First, I asked myself the question, So what about my business? Do I invite customer feedback – i.e. the serious, potentially embarrassing, potentially irritating stuff. Well yes. I did this quite recently, just before Christmas. I am blessed that I got some serious, honest feedback and did not score universally well. I did some homework and have looked closely at the services I offer and how I can improve them.
I don’t have to *enjoy* the process of getting honest feedback. But I do enjoy the idea of being able to improve what I offer and deliver.
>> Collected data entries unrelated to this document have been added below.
Lattice="2.0248 -10.5213 0 -10.1241 -3.5071 0 0 -4.6761 -11.6913" pbc="T T T"
Ge -8.127 -13.975 -11.447
Ge -6.053 -10.557 -11.362
Ge -6.075 -17.477 -11.301
Ge 0.085 -14 -11.281
Ge -4.063 -6.979 -11.306
Ge 0.012 -6.967 -11.301
Ge -4.056 -13.949 -11.196
Ge -2.025 -10.482 -11.216
Ga -8.065 -14.059 -9.031
Ga 0.047 -14.066 -8.861
Ga -6.063 -10.468 -8.92
Ga -8.094 -6.964 -8.854
Ga -4.056 -6.972 -8.864
Ga 0.018 -6.99 -8.864
Ga -4.102 -13.86 -8.781
Ga -2.032 -10.502 -8.79
Te -8.08 -11.737 -7.7
Te 0.055 -11.688 -7.656
Te -6.084 -15.153 -7.56
Te -2.01 -8.125 -7.588
Te -4.089 -4.638 -7.566
Te -4.047 -11.567 -7.456
Te -6.054 -8.121 -7.541
Te 0.065 -4.677 -7.538
Ge -6.075 -5.81 -5.86
Te -6.08 -10.557 -4.269
Te -4.076 -14.017 -4.191
Te -4.049 -6.984 -4.165
Te -2.086 -3.431 -4.169
Te -8.12 -14.014 -4.127
Te -8.071 -6.972 -4.148
Te -0.065 -6.94 -4.056
Te -2.055 -10.396 -4.021
Ga -8.095 -11.628 -2.94
Ga -0.029 -11.631 -2.85
Ga -6.029 -8.269 -2.933
Ga -4.068 -4.65 -2.87
Ga -8.09 -4.638 -2.853
Ga -4.075 -11.67 -2.803
Ga -0.045 -4.566 -2.85
Ga -2.075 -8.078 -2.683
Ge -8.089 -11.647 -0.513
Ge -6.049 -8.181 -0.517
Ge -4.064 -11.571 -0.357
Ge -4.044 -4.65 -0.421
Ge -8.08 -4.628 -0.411
Ge -0.066 -4.62 -0.43
Ge -2.031 -1.13 -0.413
Ge -1.979 -8.157 -0.269

One interstitial Te atom (Ga16Ge16Te17, charge +2), loosely relaxed in r2SCAN+rVV10:
49
Lattice="2.0248 -10.5213 0 -10.1241 -3.5071 0 0 -4.6761 -11.6913" pbc="T T T"
Ge -4.275 -13.956 -11.579
Ge -6.117 -17.542 -11.322
Ge -8.158 -14.004 -11.305
Ge -6.108 -10.515 -11.346
Ge -2.052 -10.496 -11.322
Ge -0.012 -7 -11.323
Ge -4.079 -6.959 -11.244
Te -1.582 -14.234 -9.549
Ga -4.371 -13.772 -9.162
Ga -8.05 -14.094 -8.85
Ga -1.979 -10.673 -8.871
Ga -6.08 -10.582 -8.914
Ga -0.028 -7.095 -8.885
Ga -8.053 -7.026 -8.898
Ga -3.948 -7.106 -8.778
Te -6.04 -8.273 -7.661
Te -5.954 -15.229 -7.627
Te -8.071 -11.739 -7.64
Te -4.048 -11.724 -7.58
Te -1.953 -8.327 -7.587
Ga 0.066 -14.082 -7.469
Te 0.255 -4.839 -7.46
Te 0.067 -11.493 -7.314
Te -4.04 -5.129 -6.913
Te -8.165 -6.901 -4.256
Te -6.05 -10.482 -4.163
Te -2.043 -10.519 -4.172
Te 0.046 -6.972 -4.168
Te -8.054 -13.965 -4.139
Te -4.06 -13.976 -4.1
Te -4.04 -6.902 -4.131
Te -1.995 -3.492 -4.124
Ga 0.041 -11.655 -2.971
Ga -1.987 -8.161 -3.03
Ga -6.189 -8.106 -3.034
Ga -8.065 -11.642 -2.893
Ga -8.092 -4.642 -2.852
Ga 0.055 -4.645 -2.879
Ga -4.043 -11.653 -2.847
Ga -4.054 -4.566 -2.814
Ge -6.264 -8.09 -0.616
Ge -2.191 -8.099 -0.565
Ge -2.054 -1.273 -0.546
Ge -4.104 -11.675 -0.42
Ge -8.106 -11.638 -0.435
Ge -8.132 -4.661 -0.426
Ge -0.04 -4.651 -0.432
Ge -4.096 -4.625 -0.374
Ge -0.064 -9.402 -0.13

One interstitial Te atom (Ga16Ge16Te17, charge +4), relaxed in r2SCAN+rVV10:
49
Lattice="2.0248 -10.5213 0 -10.1241 -3.5071 0 0 -4.6761 -11.6913" pbc="T T T"
Ge -2.016 -10.534 -11.395
Ge -6.101 -17.532 -11.252
Ge -8.102 -14.056 -11.346
Ge -4.078 -14.036 -11.343
Ge 0.042 -14.026 -11.333
Ge -6.079 -10.548 -11.285
Ge -4.059 -6.965 -11.306
Ge 0.01 -7.024 -11.261
Ga -1.978 -10.553 -8.963
Ga -4.096 -14.114 -8.925
Ga 0.083 -14.098 -8.914
Ga -7.946 -13.955 -8.894
Ga -4.063 -7.219 -8.87
Ga -6.255 -10.442 -8.843
Ga -8.159 -7.038 -8.808
Ga 0.005 -7.047 -8.807
Te -4.045 -11.724 -7.751
Te 0.065 -11.72 -7.731
Te -4.033 -4.729 -7.719
Te -6.057 -15.222 -7.552
Te -2.023 -8.278 -7.604
Te -8.104 -11.732 -7.516
Te -6.098 -8.189 -7.535
Te -0.017 -4.727 -7.522
Te -2.018 -12.862 -5.84
Te -6.066 -10.463 -4.173
Te -8.094 -6.972 -4.174
Te 0.024 -7.009 -4.164
Te -8.128 -14.012 -4.138
Te -4.053 -6.922 -4.091
Te -4.119 -14.004 -3.962
Te -2.054 -10.471 -3.964
Te -2.028 -3.479 -3.935
Ga -8.046 -11.669 -2.891
Ga -6.077 -8.148 -2.881
Ga -4.152 -11.624 -2.778
Ga 0.036 -11.612 -2.76
Ga -2.009 -7.974 -2.823
Ga -8.26 -4.752 -2.793
Ga 0.19 -4.763 -2.845
Ga -4.102 -4.649 -2.728
Ge -8.085 -11.695 -0.446
Ge -4.1 -11.695 -0.358
Ge -6.089 -8.177 -0.426
Ge -2.024 -8.236 -0.388
Ge -0.001 -4.653 -0.403
Ge -8.102 -4.652 -0.343
Ge -4.065 -4.668 -0.297
Ge -2.001 -1.165 -0.343

One interstitial Te atom (Ga16Ge16Te17, charge -2), relaxed in r2SCAN+rVV10:
49
Lattice="2.0248 -10.5213 0 -10.1241 -3.5071 0 0 -4.6761 -11.6913" pbc="T T T"
Ge -6.022 -17.557 -11.342
Ge -3.965 -13.965 -11.341
Ge 0.047 -14.042 -11.256
Ge 0.006 -7.097 -11.342
Ge -8.058 -14.068 -11.238
Ge -6.059 -10.582 -11.202
Ge -3.997 -6.998 -11.24
Te -1.07 -11.087 -9.499
Ga -3.357 -9.821 -9.107
Ga -3.947 -13.859 -8.885
Ga -0.1 -7.227 -8.897
Ga -8.096 -7.043 -8.913
Ga -8.186 -14.19 -8.761
Ga 0.053 -13.939 -8.771
Ga -4.039 -6.928 -8.78
Ga -6.137 -10.628 -8.743
Te -5.9 -15.228 -7.738
Te 0.086 -4.852 -7.746
Te -8.221 -11.821 -7.59
Te -6.091 -8.197 -7.627
Te -4.038 -4.552 -7.588
Te -2.094 -7.97 -7.362
Te -4.294 -11.807 -7.284
Te 0.612 -12.104 -6.965
Te -1.96 -10.641 -4.282
Te -7.956 -6.958 -4.282
Te 0.113 -7.052 -4.215
Te -8.003 -14.017 -4.053
Te -4.009 -14.012 -4.126
Te -6.02 -10.504 -4.063
Te -4.011 -7.014 -4.115
Te -1.966 -3.565 -4.063
Ga -1.934 -8.303 -3.06
Ga 0.193 -4.672 -3.032
Ga 0.05 -11.705 -2.87
Ga -8.045 -11.675 -2.813
Ga -3.947 -11.678 -2.839
Ga -6.038 -8.149 -2.843
Ga -8.005 -4.716 -2.829
Ga -4.058 -4.682 -2.758
Ge -1.936 -8.302 -0.658
Ge 0.175 -4.673 -0.637
Ge -8.07 -11.705 -0.399
Ge -3.989 -11.664 -0.391
Ge -6.056 -8.198 -0.407
Ge -8.068 -4.728 -0.382
Ge -1.993 -1.174 -0.422
Ge -4.069 -4.676 -0.3
Ge -1.889 -5.895 -0.206

One interstitial Te atom (Ga16Ge16Te17, charge -4), loosely relaxed in r2SCAN+rVV10:
49
Lattice="2.0248 -10.5213 0 -10.1241 -3.5071 0 0 -4.6761 -11.6913" pbc="T T T"
Ge -8.165 -13.913 -11.536
Ge -6.074 -17.563 -11.431
Ge 0.078 -13.968 -11.355
Ge -6.065 -10.634 -11.414
Ge -2.041 -10.549 -11.27
Ge -4.031 -6.978 -11.303
Ge -0.015 -7.033 -11.312
Ge -4.142 -13.968 -10.635
Ga -8.387 -14.019 -9.146
Ga 0.355 -14.06 -8.97
Ga -6.008 -10.617 -8.98
Ga -8.002 -7.039 -9.028
Ga -3.825 -7.059 -8.886
Ga 0.028 -7.055 -8.874
Ga -2.078 -10.649 -8.841
Ga -3.62 -14.286 -8.211
Te -6.368 -15.164 -8.099
Te -5.949 -8.211 -7.797
Te -8.057 -11.777 -7.717
Te -0.024 -11.785 -7.645
Te -1.89 -8.335 -7.576
Te 0.279 -4.734 -7.627
Te -3.228 -4.937 -7.482
Te -4.06 -11.647 -7.438
Te -5.99 -5.386 -6.044
Te -8.285 -6.74 -4.511
Te -8.198 -13.926 -4.171
Te -6.138 -10.373 -4.175
Te -2.172 -3.376 -4.171
Te -2.127 -10.386 -3.97
Te -4.103 -6.943 -3.97
Te -0.169 -6.925 -4.029
Te -4.146 -13.679 -3.761
Ga -8.15 -11.56 -2.958
Ga -0.015 -4.471 -2.974
Ga -6.446 -7.976 -2.913
Ga -8.203 -4.628 -2.908
Ga -0.054 -11.612 -2.847
Ga -4.097 -4.571 -2.798
Ga -2.165 -8.107 -2.585
Ga -4.193 -11.32 -2.541
Ge -0.137 -4.634 -0.562
Ge -8.086 -11.617 -0.538
Ge -5.94 -8.305 -0.54
Ge -8.112 -4.742 -0.476
Ge -4.06 -4.665 -0.38
Ge -2.008 -1.122 -0.415
Ge -2.133 -8.265 -0.16
Ge -4.061 -11.497 -0.132

One interstitial Te atom (Ga16Ge16Te17, charge -1, atomic moments summing to 0.6 μB), loosely relaxed in r2SCAN+rVV10:
49
Lattice="2.0248 -10.5213 0 -10.1241 -3.5071 0 0 -4.6761 -11.6913" pbc="T T T"
Ge -6.019 -17.567 -11.324
Ge -3.984 -13.982 -11.311
Ge 0.061 -14.037 -11.258
Ge -0.003 -7.089 -11.318
Ge -3.994 -7.004 -11.251
Ge -8.068 -14.068 -11.247
Ge -6.037 -10.56 -11.248
Te -1.058 -11.126 -9.447
Ga -3.252 -9.925 -9.013
Ga -3.934 -13.912 -8.862
Ga -0.077 -7.25 -8.882
Ga -8.069 -7.081 -8.902
Ga -8.071 -14.176 -8.775
Ga 0.109 -14.05 -8.777
Ga -6.08 -10.602 -8.792
Ga -4.037 -6.982 -8.796
Te -5.87 -15.268 -7.699
Te 0.118 -4.889 -7.697
Te -8.159 -11.814 -7.609
Te -6.075 -8.214 -7.592
Te -4.009 -4.604 -7.587
Te -2.093 -8.024 -7.361
Te -4.305 -11.829 -7.274
Te 0.558 -12.051 -7.072
Te -1.984 -10.593 -4.257
Te -7.983 -6.944 -4.26
Te -4.062 -13.97 -4.156
Te 0.094 -7.034 -4.201
Te -8.03 -14.011 -4.073
Te -6.041 -10.482 -4.065
Te -4.03 -6.981 -4.121
Te -1.98 -3.519 -4.087
Ga -1.96 -8.251 -3.019
Ga 0.16 -4.648 -3.011
Ga 0.025 -11.671 -2.862
Ga -4.086 -4.623 -2.864
Ga -8.052 -11.672 -2.82
Ga -3.971 -11.656 -2.832
Ga -6.053 -8.132 -2.835
Ga -8.037 -4.695 -2.829
Ge -1.953 -8.292 -0.61
Ge 0.142 -4.671 -0.609
Ge -8.053 -11.706 -0.408
Ge -3.991 -11.671 -0.39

So I’m glad I invited the feedback and I’m glad it was given honestly and I’m glad I’ve taken action to lift my game.
Second, I decided to put the experience to hopefully good use, post it here and be pleased if someone else picks it up, as was done with a recent blog I posted about a run in with my (former) barber.
Part of my motivation for getting into the implications of this experience with the leaking can of soft drink was that over the weekend I was watching a television program about people in manufacturing industry seeking to improve their processes and being helped by a top engineer from Toyota, who are great exponents of the Japanese system of kaizen. Brilliant stuff. The Toyota people on the program were so impressive – down to earth, articulate, clearly committed to doing a great job today and a better one tomorrow, it inspired me.
There’s a good, brief explanation of kaizen, continuous improvement, and the impact it has had in the Toyota corporation at the Human Resources (Australia) magazine website in the item Toyota staff provide 75,000 reasons for using kaizen
Will I be shopping at that store again? Well, I am interested in checking out alternatives. And I don’t think I’ll be interested in buying shares in them.